The book’s galvanising force, though, is her mother, Monika Karlsson, (better known as Moki). She had moved to Stockholm in 1962 to study fashion and clothes-making, gravitating towards the city’s now-legendary Golden Circle jazz club, and becoming pregnant by a Sierra Leone-born engineering undergraduate, Ahmadu Jah. In the years to come, and after she’d started building a life with Don Cherry, she worked as a painter, textile artist, musician and set designer. She was and needed to be thrifty, picking up raw materials at flea markets, creating colourful and fantastical work that augmented folk traditions with cosmic, almost visionary motifs.

According to Cherry, Moki lived by the motto: “The stage is home and home is a stage.” In the early 1970s she and her husband bought an old schoolhouse in the south of Sweden that they turned into a home, a performance hub, a shelter for friends and international artists. They thought culture couldn’t be reduced to artefacts or products; it could only prosper if it valued play, children, nature, the nurturing of social relationships. Their project, known as Organic Music, has been rediscovered by curators in recent years – as has, quite rightly, Moki’s own ultra-vivid art.
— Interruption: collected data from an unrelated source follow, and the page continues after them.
Formula, Symmetry, Case, Functional, Remark, Result
Ca6Ag16N, No. 229, "neutral C_i, 46-atom cell", r2SCAN meta-GGA, -, average DOS within approximately ±0.4 eV of the Fermi level 0.367 states/eV per atom
Ba2GaTe4, No. 11, "Bi_Te (site 2 of 3), 1 in 16", HSE06 hybrid DFT, "doubtful: the k-mesh, or the interpolation on it, may be too coarse", average DOS within approximately ±0.4 eV of the Fermi level 0.210 states/eV per atom
trigonal BaSi2, P-3m1, "neutral H interstitial, 27-atom cell", OFR2, doubtful, average DOS within approximately ±0.4 eV of the Fermi level 0.268 states/eV per atom
HfZrMoN3, No. 187, "Ti_Zr (site 1 of 2), 1 in 8", DFT (PBEsol), -, average DOS within approximately ±0.4 eV of the Fermi level 0.533 states/eV per atom
Mg3Co4Si4, No. 217, -, HSE06 hybrid DFT, -, average DOS within approximately ±0.4 eV of the Fermi level 0.293 states/eV per atom
Ca3PdAl3Ge2, No. 157, -, vdW-DF-cx, -, average DOS within approximately ±0.4 eV of the Fermi level 0.378 states/eV per atom
CaRhN, No. 131, "neutral C_i, 24-atom cell", r2SCAN meta-GGA, -, average DOS within approximately ±0.4 eV of the Fermi level 0.397 states/eV per atom
MnFe9Co2, P4/mmm, "neutral Fe vacancy (site 4 of 4), 24-atom cell", DFT (PBEsol), -, average DOS within approximately ±0.4 eV of the Fermi level 1.062 states/eV per atom; spin polarization around the Fermi energy 13.41 %; total spin moment per cell 47.1 μB; largest atomic spin magnetic moment 2.555 μB
L12 PtNi3, No. 221, "Ir_Pt, 1 in 8", r2SCAN+rVV10, "doubtful: the cells may be in different spin or electronic states, so their differences needn't come from the stated change", average DOS within approximately ±0.4 eV of the Fermi level 1.101 states/eV per atom; spin polarization around the Fermi energy -66.46 %; total spin moment per cell 23.59 μB; largest atomic spin magnetic moment 0.895 μB
2H-NbS2, P63/mmc, -, HSE06+D3(BJ), -, average DOS within approximately ±0.4 eV of the Fermi level 0.628 states/eV per atom
MgCu5, No. 191, -, HSE06 hybrid DFT, -, average DOS within approximately ±0.4 eV of the Fermi level 0.267 states/eV per atom
Sr2PtZn7, No. 115, -, WC, -, average DOS within approximately ±0.4 eV of the Fermi level 0.468 states/eV per atom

DFT results

We ran r²SCAN on an O atom (bonded to 2 Ga and 1 Zn; 2.85 Å from the defect) at an O vacancy (charge +2; the missing O was bonded to 1 Ga and 2 Zn; nearest metals Ga at 2.0 Å, Ga at 3.0 Å, Zn at 3.0 Å, Zn at 3.0 Å and Ga at 3.1 Å) in a-InGaZnO4 (cooling rate 270 K/ps) (remark: such values missed their lab check; a learned potential made the glass; includes a lasting rearrangement of the glass) and found that its ¹⁷O quadrupole coupling constant (C_Q) is 5.20 MHz and its electric field gradient asymmetry parameter is 0.53.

Calculated properties

Calculations on BGa₃P₄ (space group P4̄3m, no. 215) with DFT-r2SCAN (remark: doubtful: it includes the strain energy of another functional's geometry) yield an excess enthalpy over a mechanical mixture of F4̄3m GaP and F4̄3m BP of 145.3 meV/atom.
With SevenNet-0+D3(BJ) (machine-learned potential), we obtain for BGaP₂ (space group P4̄m2, no. 115) (remark: doubtful: the cell and its end members may not have kept one structure) an excess enthalpy over a mechanical mixture of F4̄3m GaP and F4̄3m BP of 172.1 meV/atom.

W₅Si₃ on a Ge (111) substrate by r²SCAN with HSE06 band edges → Schottky barrier height for electrons 0.59 eV, Schottky barrier height for holes 0.07 eV
HfSi on a Si (100) substrate, with S segregation by r²SCAN with HSE06 band edges (remark: this method failed its lab check) → Schottky barrier height for electrons 0.47 eV, Schottky barrier height for holes 0.64 eV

Computed values

R-3m BaSiF6 (10-10) on top of P213 RuGe (100) by r2SCAN+rVV10 with HSE06 band edges => band offset VBM(BaSiF6) − VBM(RuGe) -5.91 eV, band offset CBM(BaSiF6) − CBM(RuGe) 3.85 eV
P4/nmm Ba2OTe(001) on I-42m Cu2ZnSiTe4(110) by r2SCAN+rVV10 with HSE06 band edges => band offset VBM(Ba2OTe) − VBM(Cu2ZnSiTe4) -0.51 eV, band offset CBM(Ba2OTe) − CBM(Cu2ZnSiTe4) 1.03 eV
I-42d CuGaSe2 (110) on top of P-4m2 Ga2AsP (100) [zincblende (110)] by r2SCAN+rVV10 with HSE06 band edges (remark: not checked against measurements) => band offset VBM(CuGaSe2) − VBM(Ga2AsP) -0.16 eV, band offset CBM(CuGaSe2) − CBM(Ga2AsP) -0.55 eV
P63/mmc MoS2(0001) on C2/c Nb2O5(100) by r2SCAN+rVV10 with HSE06 band edges => band offset VBM(MoS2) − VBM(Nb2O5) 2.72 eV, band offset CBM(MoS2) − CBM(Nb2O5) 0.06 eV
I-42d CuInS2 (101) on top of I-42d AgGaS2 (101) by HSE06 (remark: not checked against measurements) => band offset VBM(CuInS2) − VBM(AgGaS2) 0.61 eV, band offset CBM(CuInS2) − CBM(AgGaS2) -0.48 eV
P63/mmc LaSeF(10-10) on P21/c ZrO2(111) by r2SCAN+rVV10 with HSE06 band edges => band offset VBM(LaSeF) − VBM(ZrO2) 2.31 eV, band offset CBM(LaSeF) − CBM(ZrO2) -0.45 eV
I-42d CdSnAs2(101) on I-42d CdSnP2(101), fit 3 by r2SCAN+rVV10 (remark: not checked against measurements) => band offset VBM(CdSnAs2) − VBM(CdSnP2) 0.32 eV, band offset CBM(CdSnAs2) − CBM(CdSnP2) -0.51 eV
Fdd2 Ag2O3(010) on F-43m SiC(110) by r2SCAN+rVV10 with HSE06 band edges => band offset VBM(Ag2O3) − VBM(SiC) 0.17 eV, band offset CBM(Ag2O3) − CBM(SiC) -0.36 eV
I-42d ZnCN2 (100) on top of I-42d CdGeAs2 (110) by r2SCAN+rVV10 with HSE06 band edges => band offset VBM(ZnCN2) − VBM(CdGeAs2) -1.97 eV, band offset CBM(ZnCN2) − CBM(CdGeAs2) 2.50 eV
Cc Cu2GeS3(010) on Fm-3m MgO(100) by r2SCAN+rVV10 with HSE06 band edges => band offset VBM(Cu2GeS3) − VBM(MgO) 2.07 eV, band offset CBM(Cu2GeS3) − CBM(MgO) -3.39 eV
I-42d SiO2(110) on Aea2 Si2CN4(100) by r2SCAN+rVV10 with HSE06 band edges => band offset VBM(SiO2) − VBM(Si2CN4) -1.73 eV, band offset CBM(SiO2) − CBM(Si2CN4) 0.33 eV
I41/amd TiO2 (112) on top of I4/mmm Sr3Ti2O7 (001) by r2SCAN+rVV10 with HSE06 band edges => band offset VBM(TiO2) − VBM(Sr3Ti2O7) -2.16 eV, band offset CBM(TiO2) − CBM(Sr3Ti2O7) -2.02 eV
P63mc CdSe (0001)A on top of P63/mmc Al5C3N (0001) by r2SCAN+rVV10 with HSE06 band edges => band offset VBM(CdSe) − VBM(Al5C3N) -0.06 eV, band offset CBM(CdSe) − CBM(Al5C3N) -0.90 eV
F-43m ScPdSb(110) on F-43m SiC(110) by r2SCAN+rVV10 with HSE06 band edges => band offset VBM(ScPdSb) − VBM(SiC) 1.65 eV, band offset CBM(ScPdSb) − CBM(SiC) -0.18 eV
I41/amd HfSiO4 (100) on top of Imma Zn2SnO4 (001) [spinel (100)] by r2SCAN+rVV10 with HSE06 band edges => band offset VBM(HfSiO4) − VBM(Zn2SnO4) -2.00 eV, band offset CBM(HfSiO4) − CBM(Zn2SnO4) 2.47 eV
F-43m AlP (110) on top of Pnma LaScO3 (100) by r2SCAN+rVV10 with HSE06 band edges => band offset VBM(AlP) − VBM(LaScO3) 2.36 eV, band offset CBM(AlP) − CBM(LaScO3) -1.22 eV
Fm-3m Be2C(111) on Pmn21 Cu3PSe4(110) by r2SCAN+rVV10 with HSE06 band edges => band offset VBM(Be2C) − VBM(Cu3PSe4) 0.56 eV, band offset CBM(Be2C) − CBM(Cu3PSe4) 1.40 eV
I213 Hg3S2Cl2 (100) on top of F-43m TbNiSb (100) by r2SCAN+rVV10 with HSE06 band edges (remark: 4f levels left out) => band offset VBM(Hg3S2Cl2) − VBM(TbNiSb) -2.24 eV, band offset CBM(Hg3S2Cl2) − CBM(TbNiSb) 0.39 eV
P-421m AgYTe2(101) on P-3m1 La2O2Se(0001) by r2SCAN+rVV10 with HSE06 band edges => band offset VBM(AgYTe2) − VBM(La2O2Se) 0.43 eV, band offset CBM(AgYTe2) − CBM(La2O2Se) -1.39 eV
P4/nmm Ba2OTe (001) on top of I-42m Cu2ZnGeS4 (001) by r2SCAN+rVV10 with HSE06 band edges => band offset VBM(Ba2OTe) − VBM(Cu2ZnGeS4) -0.40 eV, band offset CBM(Ba2OTe) − CBM(Cu2ZnGeS4) 0.36 eV
Fm-3m ZrO2(110) on Fm-3m RbCl(100) by r2SCAN+rVV10 with HSE06 band edges => band offset VBM(ZrO2) − VBM(RbCl) 0.80 eV, band offset CBM(ZrO2) − CBM(RbCl) -0.50 eV
Pm-3m RbAu (110) on top of Pnnm RuSb2 (110) by r2SCAN+rVV10 with HSE06 band edges => band offset VBM(RbAu) − VBM(RuSb2) 0.14 eV, band offset CBM(RbAu) − CBM(RuSb2) -0.20 eV
Pmn21 Ag3PSe4 (010) on top of P4/nmm LaOF (101) by r2SCAN+rVV10 with HSE06 band edges => band offset VBM(Ag3PSe4) − VBM(LaOF) 1.88 eV, band offset CBM(Ag3PSe4) − CBM(LaOF) -3.19 eV
P63mc AlN (10-10) on top of P63mc ZnO (10-10) by r2SCAN+rVV10 with HSE06 band edges => band offset VBM(AlN) − VBM(ZnO) 0.13 eV, band offset CBM(AlN) − CBM(ZnO) 3.25 eV; vs lab value: the interface of AlN with ZnO: valence band offset = 0.4 eV (in size, film, ZnO grown by plasma-enhanced MBE, XPS), conduction band offset = 3.3 eV (AlN's edge is the higher, film, ZnO grown by plasma-enhanced MBE, XPS)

A Thousand Threads most thrums with life in Cherry’s accounts of her family’s bohemian travels, their ability to create “home in transit”. One minute they’re in Milan, another in Amsterdam. In Istanbul they’re accompanied by a drummer friend whose bags are stuffed with porn magazines he plans to sell on the black market. Cherry, whose formal schooling ended when she was 14, first crossed the Atlantic unaccompanied when she was five. Poor parenting? She depicts her upbringing as an education in improvisation. Many of her songs, she observes, were written at the kitchen table or stove, while “turning chicken in the pan, kids and people coming in and out, organised chaos”.

Chaos strafes this memoir too. Alcoholism, sexual violence, near-psychotic episodes. Racists in New York throw missiles at her mother. Cherry and husband, record producer Cameron McVey, get robbed at gunpoint. Close friends – among them Ray Petri, founder of the Buffalo fashion house – succumb to Aids. Cherry, street-smart and well connected, may be part of the “in crowd”, but she notices when she’s staying at the Chelsea Hotel that all the chambermaids are black. After Grenfell, she and McVey work as volunteer drivers for a Portobello Road restaurant that feeds 140 locals a day.

Some may find Cherry’s prose too brash, too unstructured. But there are winning memories here of joining female-DJ-only clubs in 80s Soho (alongside Bionic Rhona and novelist Rose Boyt); of picking up a young Biggie Smalls at a Bed-Stuy stoop and hearing him freestyle to a Massive Attack backing track as they drive over Manhattan Bridge; of CBGB’s where John Cale leaves the stage to go to the toilet but doesn’t return for an age, so that a wag remarks: “He’s downstairs somewhere, probably OD-ing on his ego.” A Thousand Threads searches for feelings transient and timeless, keeps keeping on, never says maybe.